Republican senators variously pressed Wainer Apter on issues including abortion, non-citizen voting, anti-racism activism, qualified immunity, and gerrymandering. In response, Wainer Apter largely steered clear of taking definitive political positions and, like Fasciale, assured the committee that she had no intention of legislating from the bench.

“What assurances can you give us that your personal views will not matter on the bench, or that you won’t continue to advocate once on the bench?” asked State Sen. Kristin Corrado (R-Totowa), echoing a common theme at the hearing.

“I don’t think democracy works if judges think that they can decide cases based on their personal views,” Wainer Apter responded. “[Judges are appointed] only to decide cases that come before them, fairly and impartially.”

The final vote was 8-3, with three Republicans – Corrado and State Sens. Michael Doherty (R-Oxford) and Mike Testa (R-Vineland) – voting no. Bramnick and Madden both voted for Wainer Apter despite expressing some reservations, with Bramnick noting that Fasciale had been approved by every Democrat on the committee even though he’s a Republican.

“The experiences that this nominee brings to us are well worth an opportunity to [join] the Supreme Court,” Madden said during the roll call. “I’m really looking forward to the opinions rendered as we move forward.”

Alongside the two Supreme Court nominees, renominations for seven judges of the Superior Court, New Jersey’s lower-level court system that has a longstanding vacancy problem of its own, also advanced from the committee. Aimee Belgard, Craig Corson, Therese Cunningham, James Pickering, Kathy Qasim, Guy Ryan, and Robert Wilson were all approved unanimously to stay on the state judiciary.

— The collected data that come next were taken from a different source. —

Output of a DFT surrogate

Task: estimate the ML-r²SCAN+rVV10 result for a-Si0.494B0.23N0.276:H (13 at.% H, mass density 2.500 g cm⁻³) (remark: a learned potential made the glass).
Answer: Young's modulus (Y) 155 GPa

Task: estimate the ML-r2SCAN result for Mo–Co–Hf amorphous alloy (69 at.% Mo, 22 at.% Co and 9 at.% Hf) (remark: a learned potential made the glass; the modulus is about 15% above a fully relaxed glass's).
Answer: Young's modulus (Y) 153 GPa

Q: What does ML-r²SCAN+rVV10 give for amorphous Si32Mg5Te63 (remark: a learned potential made the glass)?
A: The Young's modulus (Y) is 18.8 GPa.

Task: estimate the ML-r²SCAN+rVV10 result for a-Y–H (51 at.% Y and 49 at.% H, mass density 1.579 g cm⁻³) (remark: a learned potential made the glass).
Answer: Young's modulus (Y) 47.0 GPa

Task: estimate the ML-r²SCAN+rVV10 result for amorphous hafnium zirconium tantalum oxide (Zr/(Hf+Zr+Ta) = 0.18, Ta/(Hf+Zr+Ta) = 0.15) (remark: a learned potential made the glass).
Answer: Young's modulus (Y) 141 GPa

Q: What does ML-r²SCAN+rVV10 give for amorphous Sn62Se22In10Zn6 oxide (remark: a learned potential made the glass)?
A: The Young's modulus (Y) is 100 GPa.

Q: What does ML-r²SCAN+rVV10 give for a-Se–S (78 at.% Se and 22 at.% S) (remark: a learned potential made the glass)?
A: The Young's modulus (Y) is 10.8 GPa.

Q: What does ML-r²SCAN+rVV10 give for a-MgTaON (20.9 at.% Mg, 19.3 at.% Ta, 40.6 at.% O and 19.1 at.% N) (remark: a learned potential made the glass)?
A: The Young's modulus (Y) is 130 GPa.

Assuming Wainer Apter and Fasciale are confirmed by the Senate, they’ll be the second and third Murphy-nominated justices to sit on the Supreme Court, following Justice Fabiana Pierre-Louis, who became the first-ever Black woman to sit on the court when she was confirmed in 2020.

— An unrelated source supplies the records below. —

Estimates, from a fitted model

Columns: ML-estimated room-temperature thermal conductivity [W/(m K)]; ML-estimated formation enthalpy [eV/atom]; ML-estimated highest zone-centre phonon frequency [cm⁻¹]
PrAlO2.76Se0.24 | 4.11 -3.6 731
NaHgF3 | 1.37 -2.1 407
Ag2TiS3O12 | 1.24 -1.6 1269
potassium lutetium fluoride KLuF4 | 2.98 -4.0 450
B2 Ca1 O6 Sr2 | 2.60 -3.2 1278
rubidium bismuth telluride Rb9BiTe6 | 0.53 -1.0 141
sodium silver iodide Na0.02Ag0.98I (P6_3mc) | 0.240 -0.33 136
Sc-In-Ir compound ScInIr | 15.8 -0.73 255
K1 Sb1 Te2 | 0.80 -0.56 161
Eu0.0005Mg0.0045Mn0.97Fe0.02CO3 (R-3c) | 4.58 -1.8 1436
O4 Si1 Te1 | 3.17 -2.1 1005
GdPdSi | 9.1 -1.0 313
cesium gold sulfide CsAuS2 | 0.81 -0.66 372
ZnB2S4 | 7.3 -0.72 716
lanthanum arsenide La3As | 6.6 -0.9 145
Gd2 S2 Te1 | 1.81 -2.1 288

{"compound": "triclinic Sr2V13Ga13O36", "space_group": "P1, #1", "method": "ML-r2SCAN+U", "effective mass of a hole (m*_h) [m_e]": 14.4}
{"compound": "Cs6GePb10", "space_group": "P4mm", "method": "ML-r2SCAN meta-GGA", "effective mass of a hole (m*_h) [m_e]": 0.55}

ML-DFT-HSE06 predicts that Pb3BaS4 (Pm-3m, No. 221) has an energy of formation of -0.99 eV per atom.

ML-DFT-r2SCAN predicts that InMoSb2 (P42/mmc) has an energy of formation of 0.11 eV per atom.

ML-DFT-r2SCAN predicts that Mg2Au2Al (P4/mbm) has an energy of formation of -0.46 eV per atom.

ML-r2SCAN+U predicts that Mg8Bi2O11 (C2, No. 5) has an energy of formation of -2.55 eV per atom.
Estimates, from a fitted model

Columns: ML-estimated fundamental gap [eV]; ML-estimated volume per atom [Å³]; ML-estimated Debye characteristic temperature [K]; ML-estimated highest phonon frequency [cm⁻¹]; ML-estimated shear modulus [GPa]
Cs3 Er3 P4 S16 = 3.11 26.8 200 583 12
As6 Co2 Ge6 Sr1 = 0.53 19.50 320 287 43
Bi1 Cs1 Hg1 Se3 = 1.41 32.7 120 212 11
Ge1 Mg1 O4 Sr1 = 5.40 14.15 450 831 45
AuSe0.9Te0.1 = 0.75 23.3 130 225 13
Hf3 Rb2 Se7 = 1.36 29.3 170 241 18
Cd4 Ga5 Rb1 Te12 = 1.60 32.4 160 228 14
AgGa0.2In0.8Se2 = 1.38 26.6 170 242 14
InSb2O4Cl = 2.79 16.35 290 631 30
Li1 O1 Se1 Tl1 = 1.71 19.84 170 654 13
Cu2SnTe2.7Se0.3 = 0.44 27.6 200 209 19
In1 P2 Rb3 [P2_1/c] = 1.22 35.2 170 289 9
Ba1 Ge1 Na2 O4 = 4.87 15.10 360 760 32
As2 Cs1 H5 O8 = 5.36 13.43 250 2494 11
Ba2P0.05As0.95SbSe5 [P2_1] = 1.37 30.1 180 302 16
NaY(CO3)2 = 6.34 11.74 450 1491 32
europium(III) bromide = 2.45 30.1 150 183 11
Ti(WO4)2 = 3.44 16.56 340 1040 33
CuBiAs6P2 = 0.60 22.6 240 369 26
Mg0.3Cu0.7O = 1.00 9.92 460 588 59
CdO0.72S0.28 = 1.83 17.37 240 471 22
Cs2 Mn3 Se4 = 2.41 29.7 160 243 11
Cu2 S4 Sr2 Ti1 = 1.54 20.1 320 392 34
Cu0.55Ga0.4Ge0.6S2 = 2.34 20.2 320 404 29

And Murphy’s likely not done yet. Albin’s seat is still unfilled, and Justice Lee Solomon is considering heading for the exits early – and even if he doesn’t, he’ll turn 70 in 2024, when Murphy will in all likelihood still be governor.

That means five of the seven justices might be Murphy appointees by the end of the governor’s second term, a stark change from 2018, when four justices had been appointed by Gov. Chris Christie (though the court often leaned to the left in its decisions anyways).

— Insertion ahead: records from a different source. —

Learned estimates of DFT results for known or invented materials (not calculations):

compound	symmetry	case	theory	remark	result
ordered Ga0.5Al0.5P	#160	Ho substituting for Ga (Ho_Ga), at the chemical potential limit most favorable to the defect	ML-r²SCAN with HSE06 band edges	further charges may be stable	energy of defect formation with the Fermi level at the gap centre 2.3 eV
Rb2CdSiTe4	I-42m	P on Te's site, in the growth that favours it most	ML-r²SCAN+rVV10 with HSE06 band edges	further charges may be stable	energy of defect formation with the Fermi level at the gap centre 1.3 eV
SrCd3C4O12	#155	-	ML-r2SCAN	-	predicted VBM–CBM gap 3.8 eV
two-layer In2Te5 (bulk space group 15)	-	-	ML-r²SCAN+rVV10	this method failed a lab check	reversible work of separation per unit interface area 0.28 J/m²
amorphous silver-germanium-tellurium-sulfur (25 at.% Ag, 19 at.% Ge, 29 at.% Te and 27 at.% S)	-	-	ML-r²SCAN+rVV10	a learned potential made the glass	density ρ 5.6 g cm⁻³
FeIr2Pd intermetallic	#166	-	ML-r2SCAN	-	unscreened plasma frequency 5.6 eV
calcium magnesium zinc oxide CaMgZn2O4	#121	-	ML-r2SCAN	-	compression modulus 116 GPa
SrCsSi2NH6F22	#1	-	ML-r2SCAN	-	compression modulus 13 GPa
β-Al0.5Ga1.5O3/β-Al1.25In0.5Ga0.25O3 on β-Al0.25Ga1.75O3(−201)	-	-	an ML model of a dielectric-dependent hybrid+SOC	this method failed a lab check	CBO (β-Al1.25In0.5Ga0.25O3 relative to β-Al0.5Ga1.5O3) 0.2 eV
calcium beryllium gallium antimonide Ca5Be12GaSb12	#162	(0001)-oriented surface	ML-r2SCAN	-	WF 4.6 eV
CuPd (110)–Sr-terminated SrVO3 (001) interface	-	-	ML-r²SCAN+rVV10	this method failed a lab check	interfacial cleavage energy 1.3 J/m²
barium titanium oxide Ba3Ti2O7	#166	300 K	ML-r2SCAN	-	isotopically pure κph 3 W m-1 K-1
CoAl(110) on La2O3(0001) (A-type sesquioxide structure)	-	-	ML-r²SCAN+rVV10	this method failed a lab check	interfacial cleavage energy 1.2 J/m²
Ti3MnN	Cmcm	-	ML-r2SCAN	-	intrinsic resistivity at 300 K 73 uOhm cm
beryllium silicate	#74	-	ML-r2SCAN	without LO-TO splitting	maximum zone-center phonon frequency (no LO-TO splitting) 1017 cm⁻¹
NaSiB6	#44	-	ML-r²SCAN+rVV10	-	electron band mass 0.5 m0
Ni on AlN(10-10)	-	-	ML-r2SCAN	-	interface energy E_int 2.7 J/m²
In2MgLi2SiP10	#7	-	ML-r²SCANh	-	clamped-ion dielectric permittivity ε(∞) 7.9
hexagonal BN (0001)/MgSe (100) stack	-	-	ML-r²SCAN+rVV10 with HSE06 band edges	-	VBO (BN relative to MgSe) -1.4 eV
Sr2TiO4 (110)/TiO2 (101) [I4_1/amd] stack	-	-	ML-r²SCAN+rVV10 with HSE06 band edges	-	VBO (Sr2TiO4 relative to TiO2) 0.6 eV
a-B0.549C0.305N0.146:H (18 at.% H, mass density 2.032 g cm⁻³)	-	-	ML-r2SCAN	a learned potential made the glass	εs 9
amorphous Si75Cr16B9 oxide	-	-	ML-r²SCAN+rVV10	a learned potential made the glass	density ρ 2.5 g cm⁻³
La0.5Bi0.5ScO3/BaHf0.75Sn0.25O3 on Ba0.5Ca0.5Hf0.25Sn0.75O3(001)	-	-	an ML model of a dielectric-dependent hybrid+SOC	this method failed a lab check	VBO (La0.5Bi0.5ScO3 relative to BaHf0.75Sn0.25O3) 1.3 eV
Li2ThPt2 intermetallic	#166	(0001)-oriented surface	ML-r2SCAN	-	WF 2.7 eV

If Solomon does step down soon, it may open the way for another set of bipartisan court nominees moving through the Senate in tandem. If he doesn’t, that could lead to another long delay in replacing Albin and bringing the top court to full strength.

For now, though, the focus is entirely on Fasciale and Wainer Apter. They both still have to face the full Senate, but reaching the Judiciary Committee at all was by far the biggest hurdle, and come Monday, they’ll near-certainly become New Jersey’s two newest permanent justices of the Supreme Court.